On String Contact Representations in 3D

TL;DR

This paper investigates the complexity of string contact representations of graphs in 3D, establishing conditions under which graphs can be represented with strings having fewer bends, and providing bounds on their complexity.

Contribution

It introduces new results on the existence of low-bend string contact representations for specific classes of graphs, such as Hamiltonian triangle-free and bipartite graphs.

Findings

Hamiltonian triangle-free graphs admit B_3-string contact representations.

3-regular bipartite graphs admit B_2-string contact representations.

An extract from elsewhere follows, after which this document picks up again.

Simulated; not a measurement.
{"formula": "SrCuOSe", "space_group": "P6_3mc", "property": "magnetic ground state among collinear orders", "method": {"name": "r²SCAN", "program": "dft", "known_error": "On metals with no moment on V to Ni or in an f shell in our tests, it told rightly whether a magnet has a net moment or is an antiferromagnet in 4 of 7, gave moments to 7 of 18 that have no magnetic order, and made weak magnets' moments several times too large. Its competing phases and elements may have used any of our builds. Put on one zero, their energies agreed within 0.13 meV per atom in nine of ten, but about one magnetic run in fifty ended in another state."}, "notes": ["The moments are spins alone, and a site's is that within a sphere whose radius is about 0.4 of its atom's shortest bond.", "r²SCAN binds monovalent Cu in oxides too weakly against divalent Cu and the metal, by about 0.1 eV for each Cu atom in our test against measurement. So it makes Cu₂O unstable against CuO and Cu, though the real one is stable."], "caution": "Some of these results are doubtful; see the notes after them.", "structure": {"cell": {"a": 3.981, "c": 11.528}, "sites": [["Sr", "2b", "1/3", "2/3", 0], ["Cu", "2a", 0, 0, 0.2225], ["O", "2a", 0, 0, 0.058], ["Se", "2b", "1/3", "2/3", 0.2899]], "relaxed_in": "r²SCAN", "starting_structure": "a calculated one from the Alexandria database"}, "values": {"magnetic_order": "ferromagnetic", "kind_of_order_is_decided_in_this_method": false, "net_moment_μB_per_formula_unit": 0.54, "magnetisation_T": 0.08, "site_moments_μB": {"Cu": 0.26, "O": 0.11, "Se": 0.09}, "spin_polarisation_at_fermi_level_percent": -38, "list_of_orders": [{"order": "parallel spins", "energy_meV_per_magnetic_atom": 0}, {"order": "spins opposed in none of the Cu–Cu pairs at 3.98 Å and half at 5.76 Å", "energy_meV_per_magnetic_atom": 1.3}, {"order": "spins opposed in none of the Cu–Cu pairs at 3.98 Å and all at 5.76 Å", "energy_meV_per_magnetic_atom": 2.7}, {"order": "spins opposed in 2/3 of the Cu–Cu pairs at 3.98 Å and half at 5.76 Å", "energy_meV_per_magnetic_atom": 5.2}]}, "ground_state": {"method": "r²SCAN", "program": "dft", "energy_above_hull_meV_per_atom": 104}, "notes_on_the_results": {"notes": ["By their coarse meshes of k-points, the list's energies can be several meV off.", "The polarisation is averaged over about 0.1 eV, and is negative since it favours the minority spin.", "The magnetic order is undecided, since the lowest states are too close to rank with confidence. One of them has opposed spins and no net moment, and the values are for another. DFT often gives a metal weak moments that the real one lacks, so this one's may not be real.", "This is the lowest state found from 11 collinear starts. The list's distances and energies, per Cu, are from rougher runs with fewer k-points, on the structure relaxed from parallel spins. With the two compared states relaxed and with the full k-points, the best other state of short period (spins opposed in none of the pairs at 3.98 Å and all at 5.76 Å) lies 1.7 meV per Cu higher. An order that turns over less often, as with two layers up and two down, or unevenly, as with one spin in four, lies closer to parallel spins, at +0.8 meV per Cu with the full k-points, but isn't counted as the best other state. The list leaves out further states, from +5.2 up."]}}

Hamiltonian bipartite graphs can be represented with all but one string as B_1-shapes.

Abstract

An axis-aligned string is a simple polygonal path, where each line segment is parallel to an axis in $\mathbb{R}^3$. Given a graph $G$, a string contact representation $\Psi$ of $G$ maps the vertices of $G$ to interior disjoint axis-aligned strings, where no three strings meet at a point, and two strings share a common point if and only if their corresponding vertices are adjacent in $G$. The complexity of $\Psi$ is the minimum integer $r$ such that every string in $\Psi$ is a $B_r$-string, i.e., a string with at most $r$ bends. While a result of Duncan et al. implies that every graph $G$ with maximum degree 4 has a string contact representation using $B_4$-strings, we examine constraints on $G$ that allow string contact representations with complexity 3, 2 or 1. We prove that if $G$ is Hamiltonian and triangle-free, then $G$ admits a contact representation where all the strings but one are $B_3$-strings. If $G$ is 3-regular and bipartite, then $G$ admits a contact representation with string complexity 2, and if we further restrict $G$ to be Hamiltonian, then $G$ has a contact representation, where all the strings but one are $B_1$-strings (i.e., $L$-shapes). Finally, we prove some complementary lower bounds on the complexity of string contact representations.